Watch the video presentation and/or read the full text below

We have just seen that USD 300 per customer is ‘sufficient’ annual revenue to cover costs, but only actually from Y6 onwards. Instead, we will aim for USD 360, as a ‘round multiple of 12’, corresponding to a monthly tariff of USD 30:

  1. Access the Tariffs dialog from the icon menu for the service.
  2. Enter the Rental Tariff and Tariff Period inputs as shown below (directly analogous to the Rental Cost and Cost Period we used for the Space resource).

Figure 47: Rental Tariff and Tariff Period service inputs, comparable to Rental Cost and Cost Period for Space

  1. Run the model. The Results program is activated.
  2. Now the Revenue per Average Connection result comes to life, flat at USD 360 as expected, and exceeds the fully-allocated cost per customer from Y5 onwards.
  3. Draw the graphs Operating Profit and Operating Profit Margin for the service. (You can make a multiple selection in the Graphs tab of the Draw Similar dialog.) The latter is very negative in Y1, so we will amend the scale again.
  4. Set Minimum = 0 in the Format Value Axis dialog (for the value axis) and click OK. The graph is redrawn with the negative values suppressed.

Figure 48: Revenue per Average Connection exceeds the fully-allocated cost per customer from Y5 onwards

The service is evidently profitable from the end of Y5, increasing from 14% to 28% over the next five years, but is that enough for a convincing business case?

::::::::::

- _Assignment_
Which dialogs are mentioned by name in the text on the rental tariff? List all of them.

- _Entries supplied_
::::::::::

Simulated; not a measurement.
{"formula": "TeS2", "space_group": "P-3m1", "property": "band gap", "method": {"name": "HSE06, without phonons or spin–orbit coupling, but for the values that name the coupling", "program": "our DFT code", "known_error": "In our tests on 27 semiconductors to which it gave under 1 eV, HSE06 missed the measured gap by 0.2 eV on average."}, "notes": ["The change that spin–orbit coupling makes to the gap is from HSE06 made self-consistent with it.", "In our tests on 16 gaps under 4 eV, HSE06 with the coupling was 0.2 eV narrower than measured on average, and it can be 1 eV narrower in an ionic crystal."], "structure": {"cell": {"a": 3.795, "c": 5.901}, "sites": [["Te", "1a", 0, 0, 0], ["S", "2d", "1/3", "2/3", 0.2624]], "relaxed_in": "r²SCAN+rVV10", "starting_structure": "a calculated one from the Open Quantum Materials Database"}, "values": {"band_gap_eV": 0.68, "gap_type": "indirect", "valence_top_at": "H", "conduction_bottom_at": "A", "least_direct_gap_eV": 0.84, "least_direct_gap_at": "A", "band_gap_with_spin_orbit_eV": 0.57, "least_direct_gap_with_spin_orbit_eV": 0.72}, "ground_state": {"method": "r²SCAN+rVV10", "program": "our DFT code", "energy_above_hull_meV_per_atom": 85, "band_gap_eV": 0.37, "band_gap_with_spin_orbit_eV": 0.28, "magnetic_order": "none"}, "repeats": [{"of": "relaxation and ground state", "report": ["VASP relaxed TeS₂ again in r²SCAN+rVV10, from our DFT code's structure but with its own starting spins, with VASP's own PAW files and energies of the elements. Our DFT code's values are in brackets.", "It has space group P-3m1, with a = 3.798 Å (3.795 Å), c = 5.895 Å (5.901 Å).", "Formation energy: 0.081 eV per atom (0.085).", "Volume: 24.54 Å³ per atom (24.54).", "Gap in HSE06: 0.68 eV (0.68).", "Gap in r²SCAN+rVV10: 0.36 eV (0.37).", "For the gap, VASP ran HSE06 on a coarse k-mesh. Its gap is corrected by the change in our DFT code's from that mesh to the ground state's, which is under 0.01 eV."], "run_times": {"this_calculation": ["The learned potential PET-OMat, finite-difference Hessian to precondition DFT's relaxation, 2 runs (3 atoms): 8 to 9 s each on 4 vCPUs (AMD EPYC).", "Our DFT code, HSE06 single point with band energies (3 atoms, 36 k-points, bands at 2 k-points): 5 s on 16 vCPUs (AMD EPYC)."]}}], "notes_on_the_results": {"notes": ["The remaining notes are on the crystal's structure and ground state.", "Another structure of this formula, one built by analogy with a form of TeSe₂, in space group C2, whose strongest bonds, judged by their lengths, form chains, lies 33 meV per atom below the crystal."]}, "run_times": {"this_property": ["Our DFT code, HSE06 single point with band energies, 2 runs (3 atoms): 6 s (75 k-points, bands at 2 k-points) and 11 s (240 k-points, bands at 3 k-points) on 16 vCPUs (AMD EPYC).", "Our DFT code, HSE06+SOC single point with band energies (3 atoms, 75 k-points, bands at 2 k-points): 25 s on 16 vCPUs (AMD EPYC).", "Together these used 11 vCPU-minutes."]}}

::::::::::

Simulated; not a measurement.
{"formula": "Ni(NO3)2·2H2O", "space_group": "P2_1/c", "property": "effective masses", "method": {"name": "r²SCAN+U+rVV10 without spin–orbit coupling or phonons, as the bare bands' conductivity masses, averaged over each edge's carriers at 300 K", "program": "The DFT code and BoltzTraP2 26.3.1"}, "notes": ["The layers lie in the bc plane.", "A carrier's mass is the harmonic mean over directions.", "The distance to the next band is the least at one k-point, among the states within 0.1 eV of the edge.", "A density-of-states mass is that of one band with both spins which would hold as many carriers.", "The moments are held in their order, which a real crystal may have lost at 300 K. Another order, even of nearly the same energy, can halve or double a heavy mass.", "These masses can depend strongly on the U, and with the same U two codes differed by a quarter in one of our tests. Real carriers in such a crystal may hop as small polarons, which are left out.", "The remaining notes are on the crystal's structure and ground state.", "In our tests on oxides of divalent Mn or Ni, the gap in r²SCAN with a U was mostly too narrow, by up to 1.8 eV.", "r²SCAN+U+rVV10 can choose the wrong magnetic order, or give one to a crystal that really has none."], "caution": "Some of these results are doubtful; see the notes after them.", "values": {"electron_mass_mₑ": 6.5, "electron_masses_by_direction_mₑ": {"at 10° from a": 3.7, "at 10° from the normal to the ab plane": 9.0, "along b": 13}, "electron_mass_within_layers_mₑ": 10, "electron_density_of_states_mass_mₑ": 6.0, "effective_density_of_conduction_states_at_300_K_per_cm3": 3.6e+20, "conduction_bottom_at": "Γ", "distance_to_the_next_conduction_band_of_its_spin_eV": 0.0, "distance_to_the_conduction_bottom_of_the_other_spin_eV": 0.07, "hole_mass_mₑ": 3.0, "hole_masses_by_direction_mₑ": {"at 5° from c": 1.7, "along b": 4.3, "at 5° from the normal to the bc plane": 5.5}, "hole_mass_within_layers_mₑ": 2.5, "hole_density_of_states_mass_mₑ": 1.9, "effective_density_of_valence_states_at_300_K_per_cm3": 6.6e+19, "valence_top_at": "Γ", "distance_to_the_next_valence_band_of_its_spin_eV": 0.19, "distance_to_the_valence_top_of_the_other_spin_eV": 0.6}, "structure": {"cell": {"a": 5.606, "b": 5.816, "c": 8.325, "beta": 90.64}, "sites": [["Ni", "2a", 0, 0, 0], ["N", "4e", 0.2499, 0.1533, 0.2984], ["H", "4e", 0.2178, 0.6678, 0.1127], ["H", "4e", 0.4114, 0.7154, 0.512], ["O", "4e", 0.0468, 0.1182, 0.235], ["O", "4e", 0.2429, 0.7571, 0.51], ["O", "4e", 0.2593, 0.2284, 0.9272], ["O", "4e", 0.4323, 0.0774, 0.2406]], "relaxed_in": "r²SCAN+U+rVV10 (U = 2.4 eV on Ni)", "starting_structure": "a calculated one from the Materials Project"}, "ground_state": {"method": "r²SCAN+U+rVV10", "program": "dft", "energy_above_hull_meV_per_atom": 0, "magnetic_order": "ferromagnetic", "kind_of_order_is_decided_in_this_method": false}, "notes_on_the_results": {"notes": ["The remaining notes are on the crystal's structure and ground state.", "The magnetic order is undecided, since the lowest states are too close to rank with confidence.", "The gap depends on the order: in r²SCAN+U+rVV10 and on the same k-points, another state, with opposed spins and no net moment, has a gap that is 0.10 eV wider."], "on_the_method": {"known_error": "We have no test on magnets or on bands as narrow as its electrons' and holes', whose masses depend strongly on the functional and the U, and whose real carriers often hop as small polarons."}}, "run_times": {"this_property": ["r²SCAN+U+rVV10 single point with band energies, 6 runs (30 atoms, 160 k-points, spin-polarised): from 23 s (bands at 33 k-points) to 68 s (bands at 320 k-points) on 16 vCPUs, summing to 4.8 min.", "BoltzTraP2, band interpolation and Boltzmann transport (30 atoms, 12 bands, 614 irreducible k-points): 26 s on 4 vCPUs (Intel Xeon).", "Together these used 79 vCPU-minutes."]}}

::::::::::

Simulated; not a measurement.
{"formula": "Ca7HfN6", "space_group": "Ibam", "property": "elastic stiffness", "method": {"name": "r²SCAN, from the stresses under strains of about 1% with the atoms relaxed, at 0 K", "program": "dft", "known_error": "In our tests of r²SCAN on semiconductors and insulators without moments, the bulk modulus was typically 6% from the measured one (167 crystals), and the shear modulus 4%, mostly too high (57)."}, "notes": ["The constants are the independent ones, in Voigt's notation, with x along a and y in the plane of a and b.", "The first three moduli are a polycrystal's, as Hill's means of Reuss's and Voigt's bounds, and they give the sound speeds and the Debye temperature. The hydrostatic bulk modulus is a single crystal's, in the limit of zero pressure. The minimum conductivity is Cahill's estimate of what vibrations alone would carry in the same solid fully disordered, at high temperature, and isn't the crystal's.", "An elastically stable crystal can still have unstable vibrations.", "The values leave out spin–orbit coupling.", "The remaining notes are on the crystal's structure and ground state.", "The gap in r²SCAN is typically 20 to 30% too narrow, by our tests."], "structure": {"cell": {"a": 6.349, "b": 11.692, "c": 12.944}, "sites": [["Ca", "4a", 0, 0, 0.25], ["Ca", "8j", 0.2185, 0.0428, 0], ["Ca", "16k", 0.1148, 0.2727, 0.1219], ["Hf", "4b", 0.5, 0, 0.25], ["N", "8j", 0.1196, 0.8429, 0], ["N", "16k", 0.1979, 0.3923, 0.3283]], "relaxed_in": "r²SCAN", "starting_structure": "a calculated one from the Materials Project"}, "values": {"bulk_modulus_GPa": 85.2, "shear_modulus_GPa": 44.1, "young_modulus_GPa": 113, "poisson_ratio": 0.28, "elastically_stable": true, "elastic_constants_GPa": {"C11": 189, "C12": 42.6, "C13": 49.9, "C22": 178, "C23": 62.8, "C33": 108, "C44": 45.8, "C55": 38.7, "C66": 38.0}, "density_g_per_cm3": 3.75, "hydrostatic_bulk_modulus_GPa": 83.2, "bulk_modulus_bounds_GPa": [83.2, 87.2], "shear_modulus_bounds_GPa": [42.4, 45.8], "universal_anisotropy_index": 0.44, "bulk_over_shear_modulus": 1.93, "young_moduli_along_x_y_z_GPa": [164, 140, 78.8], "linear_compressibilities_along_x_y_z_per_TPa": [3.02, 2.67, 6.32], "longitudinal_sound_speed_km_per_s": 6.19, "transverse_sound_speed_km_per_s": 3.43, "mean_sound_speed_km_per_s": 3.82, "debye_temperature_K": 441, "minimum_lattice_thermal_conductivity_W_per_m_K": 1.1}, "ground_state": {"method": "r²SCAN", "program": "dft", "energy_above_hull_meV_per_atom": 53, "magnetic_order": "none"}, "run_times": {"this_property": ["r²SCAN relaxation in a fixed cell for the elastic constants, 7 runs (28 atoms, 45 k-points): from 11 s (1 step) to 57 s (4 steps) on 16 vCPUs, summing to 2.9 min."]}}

::::::::::

- _Response area_
- Tariffs
- Draw Similar
- Format Value Axis